He is deliberately constructing an apostolic monument: he is describing what presumably was the apostolic ordering of the Gentile Churches. [Robinson 81-82 (emphasis added]

Current Consensus Dating Attempts: focus on the primitive content

Most scholars found little evidence of a common source of material that could explain the Two Way sections found in both the Didache and Barnabas.

The result of this examination is that neither external nor internal evidence supports the theory of a Jewish manual which has been variously embodied in the Epistle of Barnabas, in the Didache, and possibly in other early writings. … the Two Ways was borrowed from Barnabas … [Robinson 80 (emphasis added)]

However, two theories opened the door to an earlier dating of the Didache. Oddly the two theories propose ideas that are opposed to each other. The first was proposed by E. J. Goodspeed in 1945. It argued that Barnabas did not originally have a Two Ways section based on Latin manuscripts of the text. If true, the Didache could not have been dependent on the document.  The second was the discovery of the Manual of Discipline among the Dead Sea Scrolls in 1948. This manual, Jean-Paul Audet would argue in 1958, was the common source of the Two Way section found in both the Didache and Barnabas. [Milavec 696-697].

However, the debates over document dependence and the Two Way section may be rooted in the Two Way pattern in the Old Testament writings as Varner suggests.

It should be noted that the “two ways” ethical pattern is very Jewish and has deep roots in Jewish Scripture. Consider Deut 30:19: “I call heaven and earth to witness against you today, that I have set before you life and death. . . .” Psalm 1 describes the two ways with their contrasting results very graphically. The wisdom literature of the Hebrew Bible is replete with this contrasting comparison. Consider Proverbs 1–9 with its comparison of the “Way of Wisdom” with the “Way of Folly.”

Seeing the Didache and the Hebrew Scriptures as employing a literary pattern ingrained in pre-Christian Jewish thinking is more reasonable. It served as a pattern for the Didachist to employ in his Jewish Christian ethical treatise. If there was literary dependence, it makes much more sense again to see it in the statement of one thoroughly versed in the Hebrew “two ways” thinking: “Enter by the narrow gate. For the gate is wide and the way is easy that leads to destruction, and those who enter by it are many. For the gate is narrow and the way is hard that leads to life, and those who find it are few” (Matt 7:13,14). Sometimes things may be simpler than people try to make them. (emphasis added)

Looking past document dependence, the dating of the Didache shifts to a range of 70-110 AD. This more commonly given date range lines up with the view of Phillip Schaff, who argued against many of his contemporaries.

The Didache has the marks of the highest antiquity and is one of the oldest, if not the very oldest, of the post-Apostolic writings. There is nothing in it which could not have been written between A.D. 70 and 100.

# [Directions]
Several passages of Scripture are cited in the text on the dating of the Didache in connection with the "two ways" pattern. List all four of them.

# [Extracted records]
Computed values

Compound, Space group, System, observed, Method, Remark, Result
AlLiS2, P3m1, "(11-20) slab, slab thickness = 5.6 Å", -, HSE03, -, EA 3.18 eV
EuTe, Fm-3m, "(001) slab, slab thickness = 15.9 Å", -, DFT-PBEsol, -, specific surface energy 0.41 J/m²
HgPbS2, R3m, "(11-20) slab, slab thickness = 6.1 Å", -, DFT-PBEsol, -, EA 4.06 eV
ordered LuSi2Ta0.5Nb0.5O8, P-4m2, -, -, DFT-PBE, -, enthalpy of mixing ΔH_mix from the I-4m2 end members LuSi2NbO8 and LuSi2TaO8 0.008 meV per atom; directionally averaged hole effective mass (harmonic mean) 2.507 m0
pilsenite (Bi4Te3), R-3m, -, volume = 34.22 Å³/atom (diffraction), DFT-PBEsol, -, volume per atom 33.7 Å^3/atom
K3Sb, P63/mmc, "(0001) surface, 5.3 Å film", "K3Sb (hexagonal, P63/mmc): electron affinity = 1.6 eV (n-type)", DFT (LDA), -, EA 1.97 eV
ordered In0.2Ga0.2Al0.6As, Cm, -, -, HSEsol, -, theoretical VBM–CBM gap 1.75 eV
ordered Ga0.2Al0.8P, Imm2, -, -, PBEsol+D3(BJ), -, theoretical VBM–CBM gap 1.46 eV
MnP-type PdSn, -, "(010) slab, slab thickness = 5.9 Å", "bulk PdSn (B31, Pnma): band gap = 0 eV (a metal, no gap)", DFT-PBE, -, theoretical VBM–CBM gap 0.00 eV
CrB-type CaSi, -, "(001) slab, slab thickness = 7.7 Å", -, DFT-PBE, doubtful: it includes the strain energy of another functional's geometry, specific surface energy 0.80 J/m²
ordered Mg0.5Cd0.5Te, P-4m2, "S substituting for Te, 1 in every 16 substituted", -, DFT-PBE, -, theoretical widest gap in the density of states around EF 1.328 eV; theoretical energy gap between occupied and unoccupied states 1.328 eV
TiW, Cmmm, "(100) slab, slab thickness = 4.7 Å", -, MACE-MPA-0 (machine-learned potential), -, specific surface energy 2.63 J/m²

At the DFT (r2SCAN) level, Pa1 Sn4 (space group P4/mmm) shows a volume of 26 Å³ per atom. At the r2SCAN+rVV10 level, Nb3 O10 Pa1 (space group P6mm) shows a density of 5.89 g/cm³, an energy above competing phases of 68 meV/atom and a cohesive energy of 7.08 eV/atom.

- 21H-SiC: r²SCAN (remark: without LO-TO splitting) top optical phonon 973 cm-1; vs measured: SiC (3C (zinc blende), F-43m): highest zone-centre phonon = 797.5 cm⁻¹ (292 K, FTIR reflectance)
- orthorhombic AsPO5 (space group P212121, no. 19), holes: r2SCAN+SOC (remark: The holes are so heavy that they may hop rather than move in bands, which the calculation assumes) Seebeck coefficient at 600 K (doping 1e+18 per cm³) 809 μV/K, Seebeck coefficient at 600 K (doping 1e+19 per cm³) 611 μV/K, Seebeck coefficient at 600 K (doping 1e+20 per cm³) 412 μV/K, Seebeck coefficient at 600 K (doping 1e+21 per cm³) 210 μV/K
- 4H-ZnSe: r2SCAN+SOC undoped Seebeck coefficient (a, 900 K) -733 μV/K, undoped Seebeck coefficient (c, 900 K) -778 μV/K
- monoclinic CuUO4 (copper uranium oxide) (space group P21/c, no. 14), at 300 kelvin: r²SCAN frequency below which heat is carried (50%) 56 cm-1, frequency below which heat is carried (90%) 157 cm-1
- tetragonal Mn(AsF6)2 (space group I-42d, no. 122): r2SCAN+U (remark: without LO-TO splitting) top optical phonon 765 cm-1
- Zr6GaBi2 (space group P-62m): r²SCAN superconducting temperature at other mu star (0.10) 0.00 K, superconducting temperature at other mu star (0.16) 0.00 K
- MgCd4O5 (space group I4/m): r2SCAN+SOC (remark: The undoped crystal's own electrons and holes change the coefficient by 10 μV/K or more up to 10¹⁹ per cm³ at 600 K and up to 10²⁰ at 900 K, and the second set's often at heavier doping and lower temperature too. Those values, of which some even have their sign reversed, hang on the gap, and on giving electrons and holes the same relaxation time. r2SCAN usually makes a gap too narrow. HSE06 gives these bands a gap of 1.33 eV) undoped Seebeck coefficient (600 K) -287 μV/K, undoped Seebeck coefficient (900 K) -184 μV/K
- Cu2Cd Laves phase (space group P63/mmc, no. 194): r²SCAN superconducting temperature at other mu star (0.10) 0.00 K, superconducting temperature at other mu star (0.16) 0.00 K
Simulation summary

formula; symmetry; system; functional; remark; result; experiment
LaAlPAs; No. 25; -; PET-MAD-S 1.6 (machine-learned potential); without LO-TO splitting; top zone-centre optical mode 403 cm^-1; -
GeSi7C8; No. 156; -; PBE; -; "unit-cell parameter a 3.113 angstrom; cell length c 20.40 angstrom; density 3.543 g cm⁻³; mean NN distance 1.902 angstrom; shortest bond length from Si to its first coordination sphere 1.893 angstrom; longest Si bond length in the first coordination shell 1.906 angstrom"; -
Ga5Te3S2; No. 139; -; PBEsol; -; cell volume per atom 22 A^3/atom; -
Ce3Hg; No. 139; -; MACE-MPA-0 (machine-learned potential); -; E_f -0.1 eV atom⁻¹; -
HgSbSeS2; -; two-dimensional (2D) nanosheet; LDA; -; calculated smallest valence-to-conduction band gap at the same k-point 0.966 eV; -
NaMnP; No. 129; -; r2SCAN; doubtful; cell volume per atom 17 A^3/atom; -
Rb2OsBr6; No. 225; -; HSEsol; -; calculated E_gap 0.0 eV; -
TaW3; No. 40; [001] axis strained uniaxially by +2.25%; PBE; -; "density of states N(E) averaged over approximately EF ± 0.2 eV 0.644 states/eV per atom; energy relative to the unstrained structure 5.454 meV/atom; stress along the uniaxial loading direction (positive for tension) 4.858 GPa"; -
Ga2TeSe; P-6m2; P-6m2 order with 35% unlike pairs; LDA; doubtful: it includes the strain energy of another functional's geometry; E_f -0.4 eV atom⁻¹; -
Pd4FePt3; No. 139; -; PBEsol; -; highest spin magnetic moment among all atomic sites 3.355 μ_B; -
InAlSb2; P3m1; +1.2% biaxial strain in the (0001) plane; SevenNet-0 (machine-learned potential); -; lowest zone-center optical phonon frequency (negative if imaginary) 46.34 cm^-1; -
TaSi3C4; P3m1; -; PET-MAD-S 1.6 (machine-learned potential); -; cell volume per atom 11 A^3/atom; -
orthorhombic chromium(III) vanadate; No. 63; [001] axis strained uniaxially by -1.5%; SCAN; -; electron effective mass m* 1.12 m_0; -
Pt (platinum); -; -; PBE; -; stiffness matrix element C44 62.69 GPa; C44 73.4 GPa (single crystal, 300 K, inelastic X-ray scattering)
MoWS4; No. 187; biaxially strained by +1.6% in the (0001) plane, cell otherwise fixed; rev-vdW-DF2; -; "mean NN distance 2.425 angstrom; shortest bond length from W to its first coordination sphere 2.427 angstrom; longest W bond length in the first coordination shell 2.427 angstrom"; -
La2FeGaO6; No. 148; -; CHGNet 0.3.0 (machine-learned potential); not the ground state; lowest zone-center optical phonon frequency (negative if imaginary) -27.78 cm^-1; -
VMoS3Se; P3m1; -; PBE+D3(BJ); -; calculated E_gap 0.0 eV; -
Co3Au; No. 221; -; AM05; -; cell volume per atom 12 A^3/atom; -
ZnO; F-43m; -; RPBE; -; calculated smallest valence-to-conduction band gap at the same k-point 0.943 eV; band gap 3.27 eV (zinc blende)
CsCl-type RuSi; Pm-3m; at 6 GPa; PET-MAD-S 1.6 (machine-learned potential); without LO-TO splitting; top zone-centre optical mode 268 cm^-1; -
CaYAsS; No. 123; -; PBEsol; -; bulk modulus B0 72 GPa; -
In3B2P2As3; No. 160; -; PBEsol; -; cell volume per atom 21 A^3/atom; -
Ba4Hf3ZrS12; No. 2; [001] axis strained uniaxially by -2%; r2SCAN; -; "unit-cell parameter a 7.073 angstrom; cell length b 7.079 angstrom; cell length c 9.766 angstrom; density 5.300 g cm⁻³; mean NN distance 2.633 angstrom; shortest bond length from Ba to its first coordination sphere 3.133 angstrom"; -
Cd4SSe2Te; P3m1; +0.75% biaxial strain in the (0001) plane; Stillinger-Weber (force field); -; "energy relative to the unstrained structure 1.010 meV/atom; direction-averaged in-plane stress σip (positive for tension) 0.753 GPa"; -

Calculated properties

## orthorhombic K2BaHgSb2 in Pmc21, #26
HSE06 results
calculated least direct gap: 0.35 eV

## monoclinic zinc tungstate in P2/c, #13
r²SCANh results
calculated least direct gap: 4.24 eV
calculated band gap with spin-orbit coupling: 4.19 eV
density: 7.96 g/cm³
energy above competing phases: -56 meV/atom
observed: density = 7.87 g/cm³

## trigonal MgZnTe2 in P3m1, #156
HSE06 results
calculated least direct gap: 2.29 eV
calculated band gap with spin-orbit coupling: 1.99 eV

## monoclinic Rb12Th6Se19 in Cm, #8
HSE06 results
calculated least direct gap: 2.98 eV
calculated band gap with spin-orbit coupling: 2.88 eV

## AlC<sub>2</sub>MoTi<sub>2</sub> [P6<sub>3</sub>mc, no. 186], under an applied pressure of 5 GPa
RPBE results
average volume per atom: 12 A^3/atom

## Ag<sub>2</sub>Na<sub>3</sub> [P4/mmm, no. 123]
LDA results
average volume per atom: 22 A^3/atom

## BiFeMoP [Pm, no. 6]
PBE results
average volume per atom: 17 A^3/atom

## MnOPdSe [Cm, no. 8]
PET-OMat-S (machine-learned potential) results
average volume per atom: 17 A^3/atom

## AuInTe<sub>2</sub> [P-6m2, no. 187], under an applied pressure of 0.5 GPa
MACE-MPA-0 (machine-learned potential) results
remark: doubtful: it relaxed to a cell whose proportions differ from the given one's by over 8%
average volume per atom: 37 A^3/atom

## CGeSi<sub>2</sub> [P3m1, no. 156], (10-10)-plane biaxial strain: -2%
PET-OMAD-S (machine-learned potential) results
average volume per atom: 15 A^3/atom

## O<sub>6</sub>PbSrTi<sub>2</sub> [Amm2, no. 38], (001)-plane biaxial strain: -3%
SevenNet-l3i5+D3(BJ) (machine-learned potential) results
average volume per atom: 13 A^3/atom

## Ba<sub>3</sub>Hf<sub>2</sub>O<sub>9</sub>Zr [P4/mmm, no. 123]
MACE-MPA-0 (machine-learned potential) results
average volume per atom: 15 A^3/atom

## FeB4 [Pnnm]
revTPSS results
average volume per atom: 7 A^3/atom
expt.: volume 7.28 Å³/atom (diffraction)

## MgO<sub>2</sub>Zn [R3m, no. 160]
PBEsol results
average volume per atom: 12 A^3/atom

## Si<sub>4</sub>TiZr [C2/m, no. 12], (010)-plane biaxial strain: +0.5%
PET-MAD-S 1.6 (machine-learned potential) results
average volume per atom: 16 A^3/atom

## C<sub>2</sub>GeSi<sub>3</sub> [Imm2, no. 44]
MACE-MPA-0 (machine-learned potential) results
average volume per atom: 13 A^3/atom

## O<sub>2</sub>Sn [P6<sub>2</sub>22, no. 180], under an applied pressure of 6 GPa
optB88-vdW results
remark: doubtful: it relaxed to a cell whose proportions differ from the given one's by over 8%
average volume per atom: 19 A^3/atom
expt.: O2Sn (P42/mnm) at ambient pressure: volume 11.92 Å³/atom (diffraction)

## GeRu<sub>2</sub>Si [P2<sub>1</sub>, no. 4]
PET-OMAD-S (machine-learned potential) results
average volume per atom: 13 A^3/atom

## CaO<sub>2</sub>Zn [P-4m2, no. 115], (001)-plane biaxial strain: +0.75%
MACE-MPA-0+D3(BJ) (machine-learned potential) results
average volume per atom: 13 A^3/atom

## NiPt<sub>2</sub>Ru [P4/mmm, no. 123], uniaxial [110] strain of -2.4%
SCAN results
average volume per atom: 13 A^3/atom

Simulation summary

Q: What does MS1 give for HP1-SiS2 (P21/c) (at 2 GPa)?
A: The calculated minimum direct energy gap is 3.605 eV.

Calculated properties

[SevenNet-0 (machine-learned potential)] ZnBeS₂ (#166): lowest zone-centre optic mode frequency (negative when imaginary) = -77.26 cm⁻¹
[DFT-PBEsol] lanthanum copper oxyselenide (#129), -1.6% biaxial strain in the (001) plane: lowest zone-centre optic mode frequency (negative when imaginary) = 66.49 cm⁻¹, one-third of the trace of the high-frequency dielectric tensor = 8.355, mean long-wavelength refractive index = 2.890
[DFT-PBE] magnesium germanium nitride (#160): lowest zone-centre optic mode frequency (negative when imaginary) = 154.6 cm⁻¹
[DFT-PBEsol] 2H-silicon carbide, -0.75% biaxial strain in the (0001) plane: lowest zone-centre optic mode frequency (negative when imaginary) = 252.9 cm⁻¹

# [Final answer]
- Deut 30:19
- Psalm 1
- Proverbs 1–9
- Matt 7:13,14